Passage:
- - -

MAXScript is expression-based, so using intermediate variables to store the various stages of calculations, while allowed and possible, are not always necessary.

So you can reduce the whole searching part to a single complex expression:

a = 5					-- searching for value 5
  b = #([4,1,5],[3,6,5],[9,8,7])		-- array for search 
  result = for j in b collect (finditem (for i = 1 to 3 collect j[i]) a)

The result will be the same #(3,3,0), but with a lot less intermediate results.

On the plus side, the code will run a bit faster if you are searching through a lot of Point3 values or if you execute the same code many times because intermediate variable allocations and memory management cost time. I tested your code vs. mine with 100,000 iterations and my timing was 7.688 seconds vs. 10.109 seconds for your code.

- - -

What to work on:
According to the MAXScript text, how long did the author's own code take in the test with 100,000 iterations?

Supplied material:
- - -

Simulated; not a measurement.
{"formula": "Cd2Zn2TeSe3", "space_group": "C2", "property": "dielectric response", "method": {"name": "r²SCAN perturbation theory for the field, and r²SCAN+rVV10 finite displacements for the vibrations, at 0 K", "program": "dft", "known_error": "In our tests against measurements, in r²SCAN, electronic permittivities of main-group and closed-shell compounds were typically 4% too high (65 crystals), and static ones under 20 were 4% off (85, mostly measured at room temperature)."}, "notes": ["In our tests on crystals that have gaps under 1.5 eV and no Pb or Bi, the electronic permittivity was up to 40% off.", "The indices and the reflectance, at normal incidence, hold well below the gap and above the vibrations, and the polarisability is by Clausius and Mossotti's relation. A single permittivity is a mean over directions, and the single index and the reflectance follow from the mean electronic permittivity. The principal indices are listed lowest first, and the birefringence is their spread.", "Tensors have x along a and y in the plane of a and b, and a Born tensor is that of the atom at its site's listed position, with a row for each direction of the field. An element's sites are numbered in the structure's order.", "The listed frequencies are harmonic, at Γ and transverse, with each degenerate set given once. Stability away from Γ wasn't calculated.", "The static permittivity is for a cell that keeps its shape, so it leaves out any part from a piezoelectric strain.", "The values leave out spin–orbit coupling.", "The remaining notes are on the crystal's structure and ground state.", "The gap in r²SCAN+rVV10 is typically 20 to 30% too narrow, by our tests.", "With spin–orbit coupling a gap in r²SCAN+rVV10 is usually too narrow, so it needn't be nearer the real one than the gap without."], "caution": "Some of these results are doubtful; see the notes after them.", "structure": {"cell": {"a": 13.194, "b": 6.001, "c": 6.009, "beta": 116.52}, "sites": [["Cd", "4c", 0.1294, 0, 0.869], ["Zn", "4c", 0.1299, 0.5229, 0.3917], ["Te", "2a", 0, 0.2897, 0], ["Se", "2b", 0, 0.7364, 0.5], ["Se", "4c", 0.2499, 0.2645, 0.7224]], "relaxed_in": "r²SCAN+rVV10", "starting_structure": "a calculated one from the Open Quantum Materials Database"}, "values": {"static_permittivity": 10.1, "electronic_permittivity": 6.86, "ionic_permittivity": 3.22, "refractive_index": 2.62, "principal_refractive_indices": [2.603, 2.622, 2.631], "birefringence": 0.028, "reflectance_below_the_gap": 0.2, "electronic_polarisability_Å3_per_formula_unit": 33.6, "static_permittivity_tensor": [[10.0, 0, 0], [0, 10.1, 0], [0, 0, 10.1]], "electronic_permittivity_tensor": [[6.78, 0, 0], [0, 6.87, 0], [0, 0, 6.92]], "born_charges_e": [{"site": "Cd", "mean": 2.22, "tensor": [[2.14, -0.01, -0.07], [0.04, 2.27, -0.06], [-0.05, 0.01, 2.25]]}, {"site": "Zn", "mean": 2.09, "tensor": [[2.13, 0.04, 0.05], [-0.02, 2.06, 0], [0.02, -0.06, 2.09]]}, {"site": "Te", "mean": -1.85, "tensor": [[-1.77, 0, -0.06], [0, -1.83, 0], [-0.1, 0, -1.95]]}, {"site": "Se1", "mean": -2.26, "tensor": [[-2.43, 0, 0], [0, -2.2, 0], [0.03, 0, -2.17]]}, {"site": "Se2", "mean": -2.25, "tensor": [[-2.17, 0.08, 0.04], [0.19, -2.32, 0.02], [0.06, 0.11, -2.28]]}], "infrared_active_frequencies_cm-1": [46, 47, 60, 61, 74, 75, 146, 147, 152, 160, 166, 167, 173, 177, 181, 186, 193, 197, 204, 208, 214], "permittivity_that_each_adds": [0.0, 0.0, 0.0, 0.04, 0.03, 0.02, 0.16, 0.21, 0.13, 0.0, 0.3, 0.02, 0.11, 0.41, 0.62, 0.21, 0.45, 0.01, 0.22, 0.02, 0.25], "other_optical_frequencies_cm-1": [], "highest_polar_longitudinal_frequency_cm-1": 233}, "ground_state": {"method": "r²SCAN+rVV10", "program": "dft", "energy_above_hull_meV_per_atom": 25, "magnetic_order": "none"}, "notes_on_the_results": {"notes": ["The least direct gap is only 1.27 eV in r²SCAN, whose gaps are usually too narrow, so the electronic permittivity and the figures that follow from it may be too large. In our tests r²SCAN's ε∞ was 7% above measurement in GaAs, but 29% in Cu₂O, whose band edge has d states.", "Of the 3.22 that the ions add to the mean permittivity, 0.62 comes from the vibration at 181 cm⁻¹ (kinetic energy 59% Se, 26% Cd and 13% Zn), 0.45 from that at 193 cm⁻¹ (51% Se and 44% Zn) and 0.41 from that at 177 cm⁻¹ (64% Se and 29% Cd). The lowest vibration that adds 0.1 or more is at 146 cm⁻¹ (57% Cd, 24% Te and 17% Zn), and adds 0.16. The polar vibrations' mean frequency, weighted by what each adds and taken over inverse squares, is 174 cm⁻¹. That leaves out those under 75 cm⁻¹, which together add only 0.08.", "The lowest optical vibration's kinetic energy is 56% Cd, 22% Se and 12% Te, and the highest one's 60% Se and 39% Zn."]}, "run_times": {"this_property": ["r²SCAN+rVV10 finite-difference Γ-point phonons with their ground state (8 atoms, 120 k-points): 8 s on one H100 GPU.", "r²SCAN DFPT permittivity and Born charges with their ground state (8 atoms, 120 k-points, 8×8×8 k-mesh for the density and further k-points of its own for the field's response): 3.5 min on 16 vCPUs (Intel Xeon).", "Together these used 55 vCPU-minutes and 8 s of an H100."]}}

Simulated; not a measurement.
{"formula": "CsCeSnSe4", "space_group": "P2_1/m", "property": "magnetic ground state among collinear orders", "method": {"name": "r²SCAN+rVV10", "program": "dft", "known_error": "On compounds of Ce, Yb and the actinides in our tests, it told rightly whether a magnet has a net moment or is an antiferromagnet in 29 of 41, and gave moments to 30 of 43 that have no magnetic order. Its competing phases and elements may have used any of our builds. Put on one zero, their energies agreed within 0.13 meV per atom in nine of ten, but about one magnetic run in fifty ended in another state."}, "notes": ["The moments are spins alone, and a site's is that within a sphere whose radius is about 0.4 of its atom's shortest bond.", "The values with spin–orbit coupling rest on a further run, with no atom moved and the spins started along c. All the others leave it out. A small change in Ce's spin doesn't show that the coupling matters little.", "r²SCAN leaves the 4f electron of trivalent Ce at the Fermi level, which can make an insulator a metal. A partly filled 4f shell has several states in r²SCAN, and a calculation can end in one that is up to 0.1 eV per atom above the lowest.", "The moment on Ce is the spin alone, without the orbital moment, which opposes the spin and is usually larger."], "caution": "Some of these results are doubtful; see the notes after them.", "structure": {"cell": {"a": 7.024, "b": 7.178, "c": 9.746, "beta": 108.77}, "sites": [["Cs", "2e", 0.2573, 0.25, 0.4435], ["Ce", "2e", 0.2688, 0.25, 0.945], ["Sn", "2e", 0.7188, 0.25, 0.8286], ["Se", "2e", 0.9219, 0.25, 0.6609], ["Se", "2e", 0.947, 0.25, 0.0863], ["Se", "4f", 0.4736, 0.5176, 0.7937]], "relaxed_in": "r²SCAN+rVV10", "starting_structure": "a calculated one from the Alexandria database"}, "values": {"magnetic_order": "antiferromagnetic", "kind_of_order_is_decided_in_this_method": false, "net_moment_μB_per_formula_unit": 0.0, "site_moments_μB": {"Ce": [1.01, -1.01]}, "with_spin_orbit": {"sizes_of_spin_moments_μB": {"Ce": 1.0}}, "without_it_on_the_same_k_points": {"sizes_of_spin_moments_μB": {"Ce": 1.01}}, "list_of_orders": [{"order": "the ground state's order (spins opposed in half of the Ce–Ce pairs at 4.74 Å, half at 5.53 Å, none at 7.04 Å, all at 7.17 Å and half at 9.05 Å)", "energy_meV_per_magnetic_atom": -12.2}, {"order": "spins opposed in half of the Ce–Ce pairs at 4.74 Å, half at 5.53 Å, all at 7.04 Å, all at 7.17 Å and half at 9.05 Å", "energy_meV_per_magnetic_atom": -12.2}, {"order": "spins opposed in none of the Ce–Ce pairs at 4.74 Å, none at 5.53 Å, none at 7.04 Å, none at 7.17 Å and all at 9.05 Å", "energy_meV_per_magnetic_atom": -0.5}, {"order": "spins opposed in none of the Ce–Ce pairs at 4.74 Å, all at 5.53 Å, all at 7.04 Å, none at 7.17 Å and all at 9.05 Å", "energy_meV_per_magnetic_atom": -0.5}, {"order": "parallel spins", "energy_meV_per_magnetic_atom": 0}, {"order": "spins opposed in all of the Ce–Ce pairs at 4.74 Å, all at 5.53 Å, none at 7.04 Å, none at 7.17 Å and none at 9.05 Å", "energy_meV_per_magnetic_atom": 0.1}]}, "ground_state": {"method": "r²SCAN+rVV10", "program": "dft", "energy_above_hull_meV_per_atom": 7}, "notes_on_the_results": {"notes": ["By their coarse meshes of k-points, the list's energies can be several meV off.", "The magnetic order is undecided, since the states that were compared may fill their orbitals differently. The values are for the one that ends lowest. Spins are opposed in half of the Ce–Ce pairs at 4.73 Å and in half at 5.56 Å. The spins form (010) layers 3.6 Å apart, two up and two down.", "This is the lowest state found from 11 collinear starts. The list's distances and energies, per Ce, are from rougher runs with fewer k-points, on the structure relaxed from parallel spins. With the two compared states relaxed and with the full k-points, this state lies 12.7 meV per Ce below parallel spins. The list leaves out further states, from 0.0 up.", "In our runs on such 4f spins, the parallel order and the best opposed one mostly lie within a few meV, so a difference this large probably comes from another filling of the 4f orbitals. So the order is in doubt.", "Beside the open 4f shell of trivalent Ce, the gap in r²SCAN+rVV10 usually opens at the 4f levels, and one of this size was typically a third of HSE06's in our tests."]}}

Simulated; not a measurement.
{"series": "added X (1.2 per nm², or 1/12 for each (1×1) cell of the unreconstructed face), on bare W(110)", "what_changes": "the halogen X", "about": "These values are gathered from the members' own records, and the series may have further members that aren't given here. A pair of members is compared in the methods that have both. The methods disagree on it if two put it in opposite orders, each by more than any stated margin, and it's otherwise too close to tell if one is within that margin. Signs are counted likewise. A percentage is null where the mean size is within the margin. Agreement between methods doesn't show that they're right.", "quantities": [{"quantity": "the mean energy of 1/2 X₂(g) → X(surface), in eV", "methods_and_checks": ["r²SCAN+rVV10, on the lowest structures that a search on learned potentials and DFT's relaxations found. A mean or a change counts from the starting surface. RPBE and rev-vdW-DF2 are single points on the r²SCAN+rVV10 structures and lattice, and of those only rev-vdW-DF2 has dispersion. The cell keeps the untreated lattice, so a modified layer can be strained. Energies have no zero-point, thermal or spin–orbit terms, and none is a barrier. Against measurements, r²SCAN+rVV10 overbound atoms on metals by a mean 12% of their bonds (28% for halogens), where RPBE erred by 5%, and its shifts of levels were off by 38%. Both missed our marks."], "members": [{"member": "F", "note": "The added atoms lie on the surface, and break none of its back bonds.", "r²SCAN+rVV10": -4.11, "RPBE": -3.52, "rev-vdW-DF2": -3.88}, {"member": "Cl", "note": "The added atoms lie on the surface, and break none of its back bonds.", "r²SCAN+rVV10": -3.09, "RPBE": -2.35, "rev-vdW-DF2": -2.82}], "agreement": {"margin": 0.03, "all methods": {"on_each_member's_sign": {"agree": 2, "disagree": 0}, "on_each_pair's_order": {"agree": 1, "disagree": 0}}, "RPBE against r²SCAN+rVV10": {"on_each_member's_sign": {"agree": 2, "disagree": 0}, "on_each_pair's_order": {"agree": 1, "disagree": 0}, "mean_difference": 0.665, "mean_absolute_difference_as_percent_of_the_mean_size": 18.5, "mean_absolute_difference_in_changes_between_members_as_percent_of_their_mean_size": 14.7}, "rev-vdW-DF2 against r²SCAN+rVV10": {"on_each_member's_sign": {"agree": 2, "disagree": 0}, "on_each_pair's_order": {"agree": 1, "disagree": 0}, "mean_difference": 0.25, "mean_absolute_difference_as_percent_of_the_mean_size": 6.9, "mean_absolute_difference_in_changes_between_members_as_percent_of_their_mean_size": 3.9}}}, {"quantity": "the change of the work function, in eV", "methods_and_checks": ["r²SCAN+rVV10, on the lowest structures that a search on learned potentials and DFT's relaxations found. A mean or a change counts from the starting surface. RPBE and rev-vdW-DF2 are single points on the r²SCAN+rVV10 structures and lattice, and of those only rev-vdW-DF2 has dispersion. The cell keeps the untreated lattice, so a modified layer can be strained. Energies have no zero-point, thermal or spin–orbit terms, and none is a barrier. Against measurements, r²SCAN+rVV10 overbound atoms on metals by a mean 12% of their bonds (28% for halogens), where RPBE erred by 5%, and its shifts of levels were off by 38%. Both missed our marks."], "members": [{"member": "F", "r²SCAN+rVV10": 0.05, "RPBE": 0.06, "rev-vdW-DF2": 0.07}, {"member": "Cl", "r²SCAN+rVV10": -0.18, "RPBE": -0.15, "rev-vdW-DF2": -0.16}], "agreement": {"margin": 0.03, "all methods": {"on_each_member's_sign": {"agree": 2, "disagree": 0}, "on_each_pair's_order": {"agree": 1, "disagree": 0}}, "RPBE against r²SCAN+rVV10": {"on_each_member's_sign": {"agree": 2, "disagree": 0}, "on_each_pair's_order": {"agree": 1, "disagree": 0}, "mean_difference": 0.02, "mean_absolute_difference_as_percent_of_the_mean_size": 17.4, "mean_absolute_difference_in_changes_between_members_as_percent_of_their_mean_size": 8.7}, "rev-vdW-DF2 against r²SCAN+rVV10": {"on_each_member's_sign": {"agree": 2, "disagree": 0}, "on_each_pair's_order": {"agree": 1, "disagree": 0}, "mean_difference": 0.02, "mean_absolute_difference_as_percent_of_the_mean_size": 17.4, "mean_absolute_difference_in_changes_between_members_as_percent_of_their_mean_size": 0.0}}}, {"quantity": "the energy to take off W(g), in eV", "methods_and_checks": ["r²SCAN+rVV10. Each value is one local removal from the lowest structure that a search found, with ligands from within 5 Å. What stays behind was only relaxed, so a value is an upper bound, and can jump by several eV between members with the atom that was within reach and how well its hole heals. All the methods share those structures, so their agreement doesn't make such a jump a trend in etching. None has been checked against a measurement. RPBE and rev-vdW-DF2 are single points on the r²SCAN+rVV10 structures and lattice, and of those only rev-vdW-DF2 has dispersion. The cell keeps the untreated lattice, so a modified layer can be strained. Energies have no zero-point, thermal or spin–orbit terms, and none is a barrier."], "members": [{"member": "F", "note": "Bonds cut: 6 W–W and 1 W–F.", "r²SCAN+rVV10": 9.71, "RPBE": 8.83, "rev-vdW-DF2": 9.96}, {"member": "Cl", "note": "Bonds cut: 6 W–W and 1 W–Cl.", "r²SCAN+rVV10": 9.93, "RPBE": 9.03, "rev-vdW-DF2": 10.17}], "agreement": {"margin": 0.03, "all methods": {"on_each_member's_sign": {"agree": 2, "disagree": 0}, "on_each_pair's_order": {"agree": 1, "disagree": 0}}, "RPBE against r²SCAN+rVV10": {"on_each_member's_sign": {"agree": 2, "disagree": 0}, "on_each_pair's_order": {"agree": 1, "disagree": 0}, "mean_difference": -0.89, "mean_absolute_difference_as_percent_of_the_mean_size": 9.1, "mean_absolute_difference_in_changes_between_members_as_percent_of_their_mean_size": 9.1}, "rev-vdW-DF2 against r²SCAN+rVV10": {"on_each_member's_sign": {"agree": 2, "disagree": 0}, "on_each_pair's_order": {"agree": 1, "disagree": 0}, "mean_difference": 0.245, "mean_absolute_difference_as_percent_of_the_mean_size": 2.5, "mean_absolute_difference_in_changes_between_members_as_percent_of_their_mean_size": 4.5}}}]}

- - -

Finished task:
7.688 seconds